Hello...and help!
I am running htdig-3.1.5 on apache 1.3. I am trying to parse/index PDF
files and have had no success to date. I am using the pdf2text and pdfinfo
utilities from xpdf-0.92 with pdf2html.pl. When I execute the pdf2html.pl
script from the command line, I receive html output. However, when I try to
call the script through rundig, it appears to ignore the external_parsers
specification (external_parsers:
"application/pdf->text/html"/local/apache/cgi-bin/pdf2html.pl). I tried
modifying the external_parsers line as follows "application/pdf;
charset=iso-8859-1->text/html"... but this resulted in it looking for
acroread. Either way, I get the "deleted, no excerpt" message and none of
the pdf files get indexed. The files DO contain text and max_doc_size is
set to a value larger than the largest pdf file.

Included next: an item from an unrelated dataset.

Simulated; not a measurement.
{"step": "CH2CHCH* → CH2CCH* + H*", "face": "Cu(111)", "about": "Part of a network of reactions for the thermal atomic layer deposition of Cu on itself. The slab was cut from the crystal at rev-vdW-DF2's lattice (a = 3.608 Å), and is 6.2 Å thick, with its lowest 50% of atoms held. In rev-vdW-DF2's tests of this slab with Cl, CO and an adatom, a finer k-mesh than the energies' moved an energy of adsorption by up to 0.02 eV (1.4%), a wider cell (where the site was the same) by 0.03 eV (2.2%), and more held layers by 0.04 eV (3.0%), where the percentages are of those energies' mean size.", "method": "Plane-wave PAW DFT in our DFT code. rev-vdW-DF2 made the structures and vibrations, from starts that learned potentials proposed, and r²SCAN+rVV10, optB88-vdW and RPBE are single points on those structures. optB88-vdW is close kin to rev-vdW-DF2, so their agreement shows little, and RPBE has no dispersion, so it binds large fragments too weakly. A star marks what is adsorbed. Each fragment is alone in its cell on a clean face, where a film that grows is crowded and rough. Energies are electronic, with no zero-point energy unless they say so. The slab is Cu64, with its lowest 32 atoms held, in a cell of 0.90 nm² by 22.5 Å, with a dipole correction. Its k-mesh is 2×2 shifted for structures and 4×4 shifted for energies, which are extrapolated from a Gaussian smearing of 0.2 eV. Each energy had a search for lower electronic states. rev-vdW-DF2's also tested for a magnet, and the other methods have spin only where it found one. Reactants and products are each at their lowest found, and apart, from runs that aren't among those timed here. Atoms count as bonded within 1.22 times the sum of their covalent radii plus 0.1 Å, and hollows of different stacking aren't told apart.", "search": "The learned potential PET-MAD began 18 scans and 40 guesses with the bonds half made, and refined the lowest, which it also tried at 24 other places. Another learned potential climbed from 32 copies of the lowest tops. DFT tried 2 of the lowest paths, and a lower one may exist. Moves between sites and conformers are taken to be faster than the step. One calculator jumped between all these structures, which is the likely cause of any warning on its trajectory's energy.", "known_errors": ["Against 15 barriers of small molecules on Ru, Rh, Ir and NiAl, derived from measurements (three are those of functionals that match molecular beams, one of them RPBE), the mean absolute error was 0.41 eV (46% of the mean size) in rev-vdW-DF2, 0.50 (55%) in r²SCAN+rVV10, 0.35 (39%) in optB88-vdW and 0.16 (18%) in RPBE. On average rev-vdW-DF2 put the 7 from the gas 0.56 eV (77%) too low, the 5 splittings on the surface 0.29 eV (31%) too low and the 3 recombinations 0.28 eV (22%) too high. In rev-vdW-DF2, 29 differences between them of over 0.2 eV (0.87 on average) were 58% off, and 86% had the right sign. So rev-vdW-DF2 missed our pass mark (0.2 eV and 25%, with differences under 50% off and 85% right in sign). RPBE met it. Trends between faces are barely tested. No measured case had a halogen, a precursor or a large ligand, or was on Mo or a silicide.", "A random 162 steps were searched again on PET-MAD alone, about three times as hard and from another seed. In rev-vdW-DF2 its top was over 0.1 eV lower (about 14% of a typical barrier) in 24, and that much higher in 11. Only 10 of the lower ones were converged saddles that lead to the products, and those were at most 0.5 eV lower.", "As a test of the program alone, VASP made r²SCAN+rVV10 single points on the same structures for 83 steps of smaller fragments without spin. Its barriers differed from our DFT code's by a mean 0.003 eV (0.5% of their mean size), and by at most 0.01."], "outcome": "The top is a saddle that was converged on DFT's forces, with a negative curvature along its mode. DFT relaxations from its two sides gave the structures before and after it.", "top_above_the_reactants_eV": {"rev-vdW-DF2": 1.21, "r²SCAN+rVV10": 1.24, "optB88-vdW": 1.26, "RPBE": 1.27, "range": "0.06 eV, 5% of their mean size (0.05 eV without RPBE)"}, "reaction_energy_eV": {"rev-vdW-DF2": 0.39, "r²SCAN+rVV10": 0.32, "optB88-vdW": 0.42, "RPBE": 0.42, "range": "0.10 eV, 26% of their mean size (0.10 eV without RPBE)", "signs": "agree"}, "rates": {"about": "By transition-state theory, at kT/h over the highest in free energy of the top and the two sides, with no tunnelling, diffusion or count of equivalent paths. Where two fragments meet, a constant is per site, and is to be multiplied by both coverages. The adsorbate's atoms vibrate harmonically on a rigid slab, with imaginary modes and those under 50 cm⁻¹ raised to that, which understates the entropy of what is loosely bound.", "°C": [200, 300, 400], "forward": {"rev-vdW-DF2_zero_point_change_to_the_top_eV": -0.18, "rev-vdW-DF2_prefactor_over_the_top_at_300_°C_per_s": "1.0e+13", "log10_rate_constant_per_s": {"rev-vdW-DF2": [1.9, 3.9, 5.4], "r²SCAN+rVV10": [1.6, 3.7, 5.2], "optB88-vdW": [1.4, 3.5, 5.0], "RPBE": [1.3, 3.4, 4.9], "range": [0.6, 0.5, 0.5], "range_without_RPBE": [0.5, 0.4, 0.4]}}, "backward": {"rev-vdW-DF2_zero_point_change_to_the_top_eV": -0.02, "rev-vdW-DF2_prefactor_over_the_top_at_300_°C_per_s": "3.2e+12", "log10_rate_constant_per_s": {"rev-vdW-DF2": [4.0, 5.5, 6.6], "r²SCAN+rVV10": [2.9, 4.6, 5.8], "optB88-vdW": [3.8, 5.4, 6.4], "RPBE": [3.7, 5.2, 6.3], "range": [1.1, 0.9, 0.8], "range_without_RPBE": [1.1, 0.9, 0.8]}}}, "in_rev-vdW-DF2": {"apart": {"CH2CHCH*": "C to 3 Cu; C to 1 Cu (×2)", "CH2CCH*": "C to 3 Cu (×2); C to 1 Cu", "H*": "H to 3 Cu"}, "along_the_path": {"before": {"eV_against_the_top_on_the_structures_mesh": -1.2, "parting_C3–H4_Å": 1.1, "bonded": "C to 3 Cu; C to 1 Cu (×2)"}, "top": {"eV_against_the_top_on_the_structures_mesh": 0.0, "parting_C3–H4_Å": 1.58, "bonded": "C to 3 Cu; C to 2 Cu; H to 1 Cu; C to 1 Cu"}, "after": {"eV_against_the_top_on_the_structures_mesh": -0.78, "parting_C3–H4_Å": 3.0, "bonded": "C to 3 Cu (×2); H to 3 Cu; C to 1 Cu"}}, "at_the_top": {"bonds_to_the_slab_Å": {"C1–Cu(s)": [1.98, 2.16, 2.19], "C3–Cu(s)": [2.08, 2.29], "H4–Cu(s)": [1.68], "C5–Cu(s)": [2.2]}, "own_bonds_Å": {"C1–H2": 1.1, "C1–C3": 1.4, "C3–C5": 1.38, "C5–H6": 1.09, "C5–H7": 1.09}, "bader_charge_e": -0.62, "bader_charges_e": {"C1": -0.37, "H2": 0.08, "C3": -0.26, "H4": -0.1, "C5": -0.08, "H6": 0.06, "H7": 0.06}, "work_function_eV": {"clean": 5.02, "with_it": 4.48}, "d_band_centre_of_the_bonded_atoms_when_clean_eV": -2.44, "largest_move_of_a_slab_atom_Å": 0.16, "wavenumbers_cm-1": "1033i 109 157 240 253 319 441 472 564 653 762 808 958 991 1034 1282 1388 1505 2992 3021 3116", "structure_Å": "C1 0.00 0.00 1.50; H2 -0.61 0.36 2.34; C3 1.37 -0.12 1.71; H4 2.34 1.05 1.28; C5 2.29 -0.99 2.25; H6 3.31 -0.68 2.46; H7 1.92 -1.88 2.77; Cu(s) -0.22 -1.34 0.05; Cu(s) -1.33 0.94 0.08; Cu(s) 1.20 1.11 0.04; Cu(s) 2.45 -1.32 0.09"}}, "run_times": ["a search for a fragment's poses with the learned potential PET-MAD (71 atoms): 728 s on 16 vCPUs (Intel Xeon).", "a search for a step's saddles with the learned potential PET-MAD (71 atoms): 683 s on 16 vCPUs (Intel Xeon).", "rev-vdW-DF2 search for a saddle and its ends in our DFT code, with the learned potential PET-MAD choosing the steps (71 atoms): 898 s on 16 vCPUs (Intel Xeon).", "rev-vdW-DF2 relaxation of a slab in our DFT code (64 atoms): 33 s on 16 vCPUs (AMD EPYC).", "rev-vdW-DF2 single point on a slab in our DFT code, with a search for lower electronic states, 3 runs (64 to 71 atoms): 61 to 1,545 s each on 16 vCPUs (AMD EPYC, Intel Xeon).", "r²SCAN+rVV10 single point on a slab in our DFT code, with a search for lower electronic states, 2 runs (64 to 71 atoms): 156 to 356 s each on 16 vCPUs (AMD EPYC, Intel Xeon).", "optB88-vdW single point on a slab in our DFT code, with a search for lower electronic states, 2 runs (64 to 71 atoms): 51 to 225 s each on 16 vCPUs (AMD EPYC, Intel Xeon).", "RPBE single point on a slab in our DFT code, with a search for lower electronic states, 2 runs (64 to 71 atoms): 42 to 46 s each on 16 vCPUs (AMD EPYC).", "searches for saddles and their ends with a learned potential, and not DFT (71 atoms): 11 s on one shared H100.", "rev-vdW-DF2 force constants of an adsorbate by finite differences in our DFT code, 2 runs (71 atoms): 368 to 398 s each on 16 vCPUs (Intel Xeon)."]}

Is it possible that there is a setting at the server level that needs
adjusting? I have tested everything I can think of relating to the htdig
configuration file (and have read through every e-mail in the archives that
I could find).
Attached is a text file of the output I received from (./rundig -vvv)
Any help would be greatly appreciated!
Jason
1:0:http://depression.ori.org/
New server: depression.ori.org, 80
Retrieval command for http://depression.ori.org/robots.txt: GET /robots.txt HTTP/1.0
User-Agent: htdig/3.1.5 ([EMAIL PROTECTED])
Host: depression.ori.org
Header line: HTTP/1.1 404 Not Found
Header line: Date: Thu, 09 Aug 2001 18:32:15 GMT
Header line: Server: Apache/1.3.6 (Unix)
Header line: Connection: close
Header line: Content-Type: text/html
Header line:
returnStatus = 1
pushed
pick: depression.ori.org, # servers = 1
0:0:0:http://depression.ori.org/: Retrieval command for http://depression.ori.org/:
GET / HTTP/1.0
User-Agent: htdig/3.1.5 ([EMAIL PROTECTED])
Host: depression.ori.org
Header line: HTTP/1.1 200 OK
Header line: Date: Thu, 09 Aug 2001 18:32:15 GMT
Header line: Server: Apache/1.3.6 (Unix)
Header line: Last-Modified: Wed, 08 Aug 2001 23:19:49 GMT
Translated Wed, 08 Aug 2001 23:19:49 GMT to 2001-08-08 23:19:49 (101)
And converted to Wed, 08 Aug 2001 23:19:49
Header line: ETag: "1ee96-6fc-3b71c915"
Header line: Accept-Ranges: bytes
Header line: Content-Length: 1788
Header line: Connection: close
Header line: Content-Type: text/html
Header line:
returnStatus = 0
Read 1788 from document
Read a total of 1788 bytes
title: Test Page for Apache Installation on Web Site
A tag: pos = 2, position = ="http://www.apache.org/">
href: http://www.apache.org/ (Apache Web server)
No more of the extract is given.